All that should be output is the block of lines below from the line with "MgZnSe2 [P3m1] by" to the line with "Cd2 Mg3 Se6", both included, exactly as written.

··· MATERIAL SHOWN

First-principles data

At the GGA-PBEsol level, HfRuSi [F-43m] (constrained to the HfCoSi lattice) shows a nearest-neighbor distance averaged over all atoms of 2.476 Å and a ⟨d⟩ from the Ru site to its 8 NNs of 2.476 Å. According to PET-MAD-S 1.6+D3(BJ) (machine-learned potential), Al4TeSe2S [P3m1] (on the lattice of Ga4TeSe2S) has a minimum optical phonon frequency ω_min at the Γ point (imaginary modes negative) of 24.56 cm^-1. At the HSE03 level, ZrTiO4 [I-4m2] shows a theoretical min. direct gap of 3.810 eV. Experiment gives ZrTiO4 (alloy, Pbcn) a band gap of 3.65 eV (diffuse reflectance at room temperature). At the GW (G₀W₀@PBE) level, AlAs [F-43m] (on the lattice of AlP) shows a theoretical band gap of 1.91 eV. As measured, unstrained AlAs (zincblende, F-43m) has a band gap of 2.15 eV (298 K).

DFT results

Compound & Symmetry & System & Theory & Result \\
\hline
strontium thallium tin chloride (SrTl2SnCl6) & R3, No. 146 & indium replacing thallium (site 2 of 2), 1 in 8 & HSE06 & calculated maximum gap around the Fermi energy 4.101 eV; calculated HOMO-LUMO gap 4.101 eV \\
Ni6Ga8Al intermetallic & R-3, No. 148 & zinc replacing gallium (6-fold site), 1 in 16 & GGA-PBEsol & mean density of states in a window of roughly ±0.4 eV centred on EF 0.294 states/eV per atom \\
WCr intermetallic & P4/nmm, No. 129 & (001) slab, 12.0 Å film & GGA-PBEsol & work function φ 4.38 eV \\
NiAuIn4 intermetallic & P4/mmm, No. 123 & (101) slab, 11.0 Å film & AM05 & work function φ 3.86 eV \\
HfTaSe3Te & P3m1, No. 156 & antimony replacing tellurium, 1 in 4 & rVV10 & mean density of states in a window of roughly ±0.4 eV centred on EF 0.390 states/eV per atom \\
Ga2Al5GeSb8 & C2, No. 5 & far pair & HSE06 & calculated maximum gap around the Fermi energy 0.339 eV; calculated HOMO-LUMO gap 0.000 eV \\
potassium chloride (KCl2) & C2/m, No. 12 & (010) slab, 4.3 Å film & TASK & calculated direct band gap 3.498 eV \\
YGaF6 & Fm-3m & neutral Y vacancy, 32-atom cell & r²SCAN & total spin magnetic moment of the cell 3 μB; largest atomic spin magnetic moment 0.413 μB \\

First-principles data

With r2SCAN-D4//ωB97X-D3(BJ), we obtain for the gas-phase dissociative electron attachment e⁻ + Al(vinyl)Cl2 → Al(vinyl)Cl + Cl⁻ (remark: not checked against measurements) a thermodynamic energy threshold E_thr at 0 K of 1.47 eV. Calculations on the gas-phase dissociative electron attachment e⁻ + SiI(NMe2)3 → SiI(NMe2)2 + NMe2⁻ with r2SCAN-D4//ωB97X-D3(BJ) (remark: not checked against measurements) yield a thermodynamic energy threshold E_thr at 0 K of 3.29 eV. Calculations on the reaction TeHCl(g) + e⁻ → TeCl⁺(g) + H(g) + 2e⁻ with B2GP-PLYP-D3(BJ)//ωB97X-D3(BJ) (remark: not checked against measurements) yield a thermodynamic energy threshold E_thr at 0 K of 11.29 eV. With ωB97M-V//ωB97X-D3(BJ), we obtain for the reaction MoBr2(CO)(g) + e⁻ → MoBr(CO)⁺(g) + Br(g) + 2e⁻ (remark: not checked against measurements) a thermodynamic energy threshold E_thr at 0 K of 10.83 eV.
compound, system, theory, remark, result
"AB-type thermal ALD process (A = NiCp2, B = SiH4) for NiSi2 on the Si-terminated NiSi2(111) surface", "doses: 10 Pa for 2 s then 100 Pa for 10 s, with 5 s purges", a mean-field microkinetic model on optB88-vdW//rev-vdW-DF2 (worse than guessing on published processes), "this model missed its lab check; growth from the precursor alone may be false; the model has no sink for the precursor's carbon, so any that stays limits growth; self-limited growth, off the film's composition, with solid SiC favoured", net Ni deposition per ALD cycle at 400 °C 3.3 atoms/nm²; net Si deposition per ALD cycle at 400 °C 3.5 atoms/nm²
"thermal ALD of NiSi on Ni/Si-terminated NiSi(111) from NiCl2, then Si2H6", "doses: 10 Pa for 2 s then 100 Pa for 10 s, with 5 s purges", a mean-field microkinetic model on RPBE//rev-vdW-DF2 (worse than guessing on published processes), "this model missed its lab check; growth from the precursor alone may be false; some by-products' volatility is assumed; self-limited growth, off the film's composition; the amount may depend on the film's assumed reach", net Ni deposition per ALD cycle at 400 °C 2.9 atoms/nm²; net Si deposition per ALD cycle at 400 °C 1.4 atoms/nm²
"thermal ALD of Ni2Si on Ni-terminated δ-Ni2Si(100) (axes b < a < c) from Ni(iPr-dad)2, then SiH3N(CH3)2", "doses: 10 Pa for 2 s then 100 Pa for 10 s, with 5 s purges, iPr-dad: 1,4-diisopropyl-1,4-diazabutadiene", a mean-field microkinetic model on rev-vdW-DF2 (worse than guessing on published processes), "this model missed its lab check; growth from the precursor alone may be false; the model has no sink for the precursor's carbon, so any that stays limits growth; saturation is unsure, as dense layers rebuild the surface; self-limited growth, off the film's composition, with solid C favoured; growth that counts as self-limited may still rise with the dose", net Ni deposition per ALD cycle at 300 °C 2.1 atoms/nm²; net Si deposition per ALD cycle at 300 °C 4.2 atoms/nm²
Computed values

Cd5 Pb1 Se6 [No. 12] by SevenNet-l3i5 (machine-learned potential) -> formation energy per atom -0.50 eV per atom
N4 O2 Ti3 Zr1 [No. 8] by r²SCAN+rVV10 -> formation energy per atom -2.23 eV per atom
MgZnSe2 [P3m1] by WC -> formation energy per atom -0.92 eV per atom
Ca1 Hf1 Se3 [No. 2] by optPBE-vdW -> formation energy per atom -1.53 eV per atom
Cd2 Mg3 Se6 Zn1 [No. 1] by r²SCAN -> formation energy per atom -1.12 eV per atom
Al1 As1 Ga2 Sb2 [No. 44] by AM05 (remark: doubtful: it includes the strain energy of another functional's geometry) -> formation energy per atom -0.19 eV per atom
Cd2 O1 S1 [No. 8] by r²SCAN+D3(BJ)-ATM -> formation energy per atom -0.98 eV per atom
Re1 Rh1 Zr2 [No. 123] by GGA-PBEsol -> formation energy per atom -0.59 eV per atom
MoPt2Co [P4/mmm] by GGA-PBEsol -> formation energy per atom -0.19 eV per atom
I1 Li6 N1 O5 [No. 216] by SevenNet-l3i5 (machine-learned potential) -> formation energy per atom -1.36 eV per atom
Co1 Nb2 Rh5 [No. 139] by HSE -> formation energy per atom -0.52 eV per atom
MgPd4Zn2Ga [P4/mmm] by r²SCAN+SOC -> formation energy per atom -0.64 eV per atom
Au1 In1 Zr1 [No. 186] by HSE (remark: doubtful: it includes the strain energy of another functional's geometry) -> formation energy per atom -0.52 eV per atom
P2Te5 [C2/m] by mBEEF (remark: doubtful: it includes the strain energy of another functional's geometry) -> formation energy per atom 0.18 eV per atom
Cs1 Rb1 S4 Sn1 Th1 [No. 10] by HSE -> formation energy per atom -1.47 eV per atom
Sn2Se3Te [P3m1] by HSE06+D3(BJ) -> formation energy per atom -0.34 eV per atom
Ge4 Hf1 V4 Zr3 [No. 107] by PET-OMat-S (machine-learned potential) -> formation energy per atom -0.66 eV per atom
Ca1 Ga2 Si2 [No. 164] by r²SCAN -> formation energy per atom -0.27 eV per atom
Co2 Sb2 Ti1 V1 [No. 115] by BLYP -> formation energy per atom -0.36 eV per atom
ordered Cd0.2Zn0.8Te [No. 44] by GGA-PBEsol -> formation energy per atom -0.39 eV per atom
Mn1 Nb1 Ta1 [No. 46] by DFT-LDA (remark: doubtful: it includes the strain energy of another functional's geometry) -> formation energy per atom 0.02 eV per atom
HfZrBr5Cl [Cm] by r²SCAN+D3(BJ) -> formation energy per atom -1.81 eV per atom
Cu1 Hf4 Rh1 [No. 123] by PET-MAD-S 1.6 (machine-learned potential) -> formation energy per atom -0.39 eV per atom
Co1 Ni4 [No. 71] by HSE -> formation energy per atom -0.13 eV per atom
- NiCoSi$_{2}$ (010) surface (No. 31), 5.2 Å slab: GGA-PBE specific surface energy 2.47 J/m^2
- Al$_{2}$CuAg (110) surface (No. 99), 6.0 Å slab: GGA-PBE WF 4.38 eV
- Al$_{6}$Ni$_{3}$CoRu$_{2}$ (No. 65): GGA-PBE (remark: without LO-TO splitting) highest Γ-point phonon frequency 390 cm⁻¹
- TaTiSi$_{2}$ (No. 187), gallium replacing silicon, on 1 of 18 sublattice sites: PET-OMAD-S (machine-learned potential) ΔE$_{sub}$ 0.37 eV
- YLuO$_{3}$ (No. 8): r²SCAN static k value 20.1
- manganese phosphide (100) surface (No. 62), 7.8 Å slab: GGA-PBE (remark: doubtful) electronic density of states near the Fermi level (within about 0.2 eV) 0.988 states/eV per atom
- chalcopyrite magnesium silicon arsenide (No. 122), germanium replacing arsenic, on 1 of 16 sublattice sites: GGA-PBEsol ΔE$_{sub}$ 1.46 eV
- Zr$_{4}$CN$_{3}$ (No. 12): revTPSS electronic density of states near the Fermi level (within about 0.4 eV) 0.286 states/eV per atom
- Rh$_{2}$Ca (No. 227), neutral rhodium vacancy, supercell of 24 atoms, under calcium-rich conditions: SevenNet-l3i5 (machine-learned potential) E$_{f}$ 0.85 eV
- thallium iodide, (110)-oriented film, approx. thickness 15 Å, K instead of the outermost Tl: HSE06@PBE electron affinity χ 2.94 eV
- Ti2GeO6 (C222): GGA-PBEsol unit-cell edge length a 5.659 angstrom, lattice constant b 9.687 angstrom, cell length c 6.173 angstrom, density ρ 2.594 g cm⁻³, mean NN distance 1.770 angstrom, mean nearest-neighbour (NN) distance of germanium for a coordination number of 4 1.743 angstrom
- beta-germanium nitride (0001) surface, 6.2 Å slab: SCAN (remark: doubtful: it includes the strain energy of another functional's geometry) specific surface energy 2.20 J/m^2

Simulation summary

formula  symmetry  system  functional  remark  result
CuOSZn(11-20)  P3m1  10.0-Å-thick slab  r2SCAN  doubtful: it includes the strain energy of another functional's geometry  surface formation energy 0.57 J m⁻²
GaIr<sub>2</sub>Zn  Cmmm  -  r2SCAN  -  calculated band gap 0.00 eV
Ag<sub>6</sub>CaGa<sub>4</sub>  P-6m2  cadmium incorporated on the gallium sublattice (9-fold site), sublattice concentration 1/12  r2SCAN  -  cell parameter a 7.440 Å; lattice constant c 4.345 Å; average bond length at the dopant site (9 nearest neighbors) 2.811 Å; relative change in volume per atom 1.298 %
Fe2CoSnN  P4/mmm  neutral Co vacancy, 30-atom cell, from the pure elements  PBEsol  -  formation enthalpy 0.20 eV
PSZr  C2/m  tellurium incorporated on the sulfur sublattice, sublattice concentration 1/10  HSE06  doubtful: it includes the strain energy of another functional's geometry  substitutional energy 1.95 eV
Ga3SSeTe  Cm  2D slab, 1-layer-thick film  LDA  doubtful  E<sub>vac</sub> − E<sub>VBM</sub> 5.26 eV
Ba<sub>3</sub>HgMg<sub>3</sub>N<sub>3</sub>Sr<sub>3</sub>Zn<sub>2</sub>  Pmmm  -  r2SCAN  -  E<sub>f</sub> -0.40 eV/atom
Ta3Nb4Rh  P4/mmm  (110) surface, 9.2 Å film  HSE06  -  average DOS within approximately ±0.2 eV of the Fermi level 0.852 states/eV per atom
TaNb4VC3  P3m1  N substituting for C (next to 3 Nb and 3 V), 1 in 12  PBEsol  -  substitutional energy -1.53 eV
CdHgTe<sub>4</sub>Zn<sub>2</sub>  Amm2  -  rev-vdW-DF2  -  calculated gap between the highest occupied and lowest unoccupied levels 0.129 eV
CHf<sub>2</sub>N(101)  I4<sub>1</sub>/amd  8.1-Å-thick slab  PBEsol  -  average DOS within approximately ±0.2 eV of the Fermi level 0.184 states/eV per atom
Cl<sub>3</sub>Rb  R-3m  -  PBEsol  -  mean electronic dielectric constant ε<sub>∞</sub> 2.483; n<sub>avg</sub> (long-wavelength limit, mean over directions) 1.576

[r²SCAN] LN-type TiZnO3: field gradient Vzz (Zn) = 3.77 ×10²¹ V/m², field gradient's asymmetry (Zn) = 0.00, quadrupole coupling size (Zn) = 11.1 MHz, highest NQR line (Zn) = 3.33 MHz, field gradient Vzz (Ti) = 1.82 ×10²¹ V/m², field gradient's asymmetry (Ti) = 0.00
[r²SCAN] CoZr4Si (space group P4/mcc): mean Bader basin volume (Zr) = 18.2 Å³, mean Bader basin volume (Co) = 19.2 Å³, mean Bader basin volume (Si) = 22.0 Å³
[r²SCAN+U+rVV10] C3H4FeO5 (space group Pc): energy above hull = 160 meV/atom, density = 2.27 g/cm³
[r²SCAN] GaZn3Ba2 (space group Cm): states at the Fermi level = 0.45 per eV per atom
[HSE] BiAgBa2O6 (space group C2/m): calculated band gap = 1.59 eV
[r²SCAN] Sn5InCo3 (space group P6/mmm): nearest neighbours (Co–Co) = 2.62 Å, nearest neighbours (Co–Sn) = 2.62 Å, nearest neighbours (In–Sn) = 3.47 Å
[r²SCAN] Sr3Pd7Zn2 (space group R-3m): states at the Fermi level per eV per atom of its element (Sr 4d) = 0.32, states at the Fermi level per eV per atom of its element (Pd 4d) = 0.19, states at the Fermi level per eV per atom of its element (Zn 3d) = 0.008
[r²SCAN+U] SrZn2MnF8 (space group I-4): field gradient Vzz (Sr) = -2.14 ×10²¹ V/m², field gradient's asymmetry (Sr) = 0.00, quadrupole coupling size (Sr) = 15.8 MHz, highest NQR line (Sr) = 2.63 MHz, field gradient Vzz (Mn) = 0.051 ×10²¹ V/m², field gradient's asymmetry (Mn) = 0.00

······

_TASK OUTPUT_
MgZnSe2 [P3m1] by WC -> formation energy per atom -0.92 eV per atom
Ca1 Hf1 Se3 [No. 2] by optPBE-vdW -> formation energy per atom -1.53 eV per atom
Cd2 Mg3 Se6 Zn1 [No. 1] by r²SCAN -> formation energy per atom -1.12 eV per atom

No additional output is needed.